Work to be completed
Your task is to copy the stretch of lines in the records below that begins with the line containing "UP2S7 & Fddd, no." and ends with the line containing "orthorhombic Al3PtSr (Fmm2)", exactly as written, with nothing added.
--- Exercise input Enclosed Below ---
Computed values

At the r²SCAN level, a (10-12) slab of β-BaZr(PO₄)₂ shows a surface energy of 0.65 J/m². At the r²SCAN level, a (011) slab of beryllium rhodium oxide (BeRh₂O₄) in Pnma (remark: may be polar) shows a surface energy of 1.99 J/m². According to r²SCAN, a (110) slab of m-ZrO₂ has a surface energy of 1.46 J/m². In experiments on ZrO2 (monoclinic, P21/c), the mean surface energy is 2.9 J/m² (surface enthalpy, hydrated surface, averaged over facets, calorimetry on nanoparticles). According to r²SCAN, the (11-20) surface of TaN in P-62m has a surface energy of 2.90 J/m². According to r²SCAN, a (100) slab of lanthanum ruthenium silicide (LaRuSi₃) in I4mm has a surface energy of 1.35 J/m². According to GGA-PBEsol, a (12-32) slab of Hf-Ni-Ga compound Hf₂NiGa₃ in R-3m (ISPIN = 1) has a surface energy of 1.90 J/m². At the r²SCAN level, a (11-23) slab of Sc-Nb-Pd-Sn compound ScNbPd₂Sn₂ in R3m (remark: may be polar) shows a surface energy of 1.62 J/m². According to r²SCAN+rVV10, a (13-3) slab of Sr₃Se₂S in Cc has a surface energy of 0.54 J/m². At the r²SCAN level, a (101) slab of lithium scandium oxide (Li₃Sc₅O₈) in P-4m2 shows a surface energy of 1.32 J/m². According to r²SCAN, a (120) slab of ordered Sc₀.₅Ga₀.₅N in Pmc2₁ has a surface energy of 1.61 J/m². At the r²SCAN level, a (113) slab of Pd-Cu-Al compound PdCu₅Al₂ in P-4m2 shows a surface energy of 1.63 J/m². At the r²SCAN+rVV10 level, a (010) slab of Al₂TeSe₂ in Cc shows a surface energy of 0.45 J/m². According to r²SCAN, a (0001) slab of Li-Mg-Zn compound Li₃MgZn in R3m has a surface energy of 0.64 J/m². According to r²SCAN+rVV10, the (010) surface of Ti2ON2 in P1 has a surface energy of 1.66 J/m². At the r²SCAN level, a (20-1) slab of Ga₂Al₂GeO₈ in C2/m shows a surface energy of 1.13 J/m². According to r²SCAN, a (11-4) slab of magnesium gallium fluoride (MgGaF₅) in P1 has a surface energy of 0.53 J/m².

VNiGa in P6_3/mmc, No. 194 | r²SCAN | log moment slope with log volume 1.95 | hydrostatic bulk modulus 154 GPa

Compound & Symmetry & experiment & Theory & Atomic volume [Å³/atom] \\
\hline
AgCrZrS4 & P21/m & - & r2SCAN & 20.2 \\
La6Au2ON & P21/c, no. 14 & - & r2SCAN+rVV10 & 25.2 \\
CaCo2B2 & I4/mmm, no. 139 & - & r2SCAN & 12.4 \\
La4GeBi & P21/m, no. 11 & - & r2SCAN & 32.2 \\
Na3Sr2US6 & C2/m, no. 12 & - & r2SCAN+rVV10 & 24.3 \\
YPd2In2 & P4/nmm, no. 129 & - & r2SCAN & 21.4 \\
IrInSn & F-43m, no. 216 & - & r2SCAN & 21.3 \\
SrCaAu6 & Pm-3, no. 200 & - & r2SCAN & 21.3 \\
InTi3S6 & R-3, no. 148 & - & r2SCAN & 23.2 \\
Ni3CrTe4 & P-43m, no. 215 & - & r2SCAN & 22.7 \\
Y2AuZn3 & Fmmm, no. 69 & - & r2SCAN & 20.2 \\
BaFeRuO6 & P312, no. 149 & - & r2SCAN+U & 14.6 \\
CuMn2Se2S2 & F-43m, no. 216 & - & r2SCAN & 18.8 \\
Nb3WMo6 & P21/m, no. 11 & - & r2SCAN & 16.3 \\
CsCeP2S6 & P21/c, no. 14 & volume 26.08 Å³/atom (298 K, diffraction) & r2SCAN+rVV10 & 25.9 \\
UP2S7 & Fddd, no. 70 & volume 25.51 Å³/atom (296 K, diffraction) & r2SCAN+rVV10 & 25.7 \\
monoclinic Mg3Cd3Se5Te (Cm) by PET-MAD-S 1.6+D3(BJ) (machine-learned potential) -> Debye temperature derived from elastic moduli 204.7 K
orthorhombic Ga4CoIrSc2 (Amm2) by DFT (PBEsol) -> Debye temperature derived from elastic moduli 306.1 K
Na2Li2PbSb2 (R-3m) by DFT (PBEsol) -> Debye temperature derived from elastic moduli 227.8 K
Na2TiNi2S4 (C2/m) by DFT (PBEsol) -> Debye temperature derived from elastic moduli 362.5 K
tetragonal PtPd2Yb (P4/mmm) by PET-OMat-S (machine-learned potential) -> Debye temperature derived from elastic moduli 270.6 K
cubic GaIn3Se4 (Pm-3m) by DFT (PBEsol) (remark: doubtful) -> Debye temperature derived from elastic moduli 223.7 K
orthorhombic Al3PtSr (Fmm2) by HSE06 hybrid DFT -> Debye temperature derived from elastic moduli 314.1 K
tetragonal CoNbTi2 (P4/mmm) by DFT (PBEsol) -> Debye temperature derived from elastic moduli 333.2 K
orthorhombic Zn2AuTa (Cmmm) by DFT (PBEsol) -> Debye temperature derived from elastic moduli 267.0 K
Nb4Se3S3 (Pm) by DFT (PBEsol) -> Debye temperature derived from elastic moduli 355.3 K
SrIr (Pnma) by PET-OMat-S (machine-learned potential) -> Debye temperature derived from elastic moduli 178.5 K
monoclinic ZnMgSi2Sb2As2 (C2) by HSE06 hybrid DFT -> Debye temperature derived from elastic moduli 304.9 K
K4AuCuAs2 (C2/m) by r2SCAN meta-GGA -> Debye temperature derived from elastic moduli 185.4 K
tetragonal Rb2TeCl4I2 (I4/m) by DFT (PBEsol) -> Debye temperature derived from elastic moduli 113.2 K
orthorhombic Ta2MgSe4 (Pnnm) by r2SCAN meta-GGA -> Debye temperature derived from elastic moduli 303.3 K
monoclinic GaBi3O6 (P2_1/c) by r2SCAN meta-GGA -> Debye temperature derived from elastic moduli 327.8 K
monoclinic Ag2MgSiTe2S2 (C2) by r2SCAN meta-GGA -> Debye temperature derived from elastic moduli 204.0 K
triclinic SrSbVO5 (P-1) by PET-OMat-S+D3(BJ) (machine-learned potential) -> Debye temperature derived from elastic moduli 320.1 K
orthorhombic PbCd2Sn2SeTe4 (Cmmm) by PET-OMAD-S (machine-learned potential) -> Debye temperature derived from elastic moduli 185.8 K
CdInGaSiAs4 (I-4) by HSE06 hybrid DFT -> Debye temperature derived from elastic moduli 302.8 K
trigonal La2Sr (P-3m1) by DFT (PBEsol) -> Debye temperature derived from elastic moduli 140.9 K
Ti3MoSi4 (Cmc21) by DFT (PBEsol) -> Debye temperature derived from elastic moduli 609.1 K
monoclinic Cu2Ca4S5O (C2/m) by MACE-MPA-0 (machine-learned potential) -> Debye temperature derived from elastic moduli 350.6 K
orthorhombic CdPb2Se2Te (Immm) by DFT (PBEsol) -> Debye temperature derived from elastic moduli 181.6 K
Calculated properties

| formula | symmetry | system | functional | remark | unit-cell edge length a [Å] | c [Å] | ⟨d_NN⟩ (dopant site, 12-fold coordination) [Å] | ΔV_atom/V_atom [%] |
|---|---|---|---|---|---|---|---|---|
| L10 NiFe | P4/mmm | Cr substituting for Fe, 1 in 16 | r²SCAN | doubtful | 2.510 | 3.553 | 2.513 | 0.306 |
--- End of Enclosed Exercise input ---
Solution
UP2S7 & Fddd, no. 70 & volume 25.51 Å³/atom (296 K, diffraction) & r2SCAN+rVV10 & 25.7 \\
monoclinic Mg3Cd3Se5Te (Cm) by PET-MAD-S 1.6+D3(BJ) (machine-learned potential) -> Debye temperature derived from elastic moduli 204.7 K
orthorhombic Ga4CoIrSc2 (Amm2) by DFT (PBEsol) -> Debye temperature derived from elastic moduli 306.1 K
Na2Li2PbSb2 (R-3m) by DFT (PBEsol) -> Debye temperature derived from elastic moduli 227.8 K
Na2TiNi2S4 (C2/m) by DFT (PBEsol) -> Debye temperature derived from elastic moduli 362.5 K
tetragonal PtPd2Yb (P4/mmm) by PET-OMat-S (machine-learned potential) -> Debye temperature derived from elastic moduli 270.6 K
cubic GaIn3Se4 (Pm-3m) by DFT (PBEsol) (remark: doubtful) -> Debye temperature derived from elastic moduli 223.7 K
orthorhombic Al3PtSr (Fmm2) by HSE06 hybrid DFT -> Debye temperature derived from elastic moduli 314.1 K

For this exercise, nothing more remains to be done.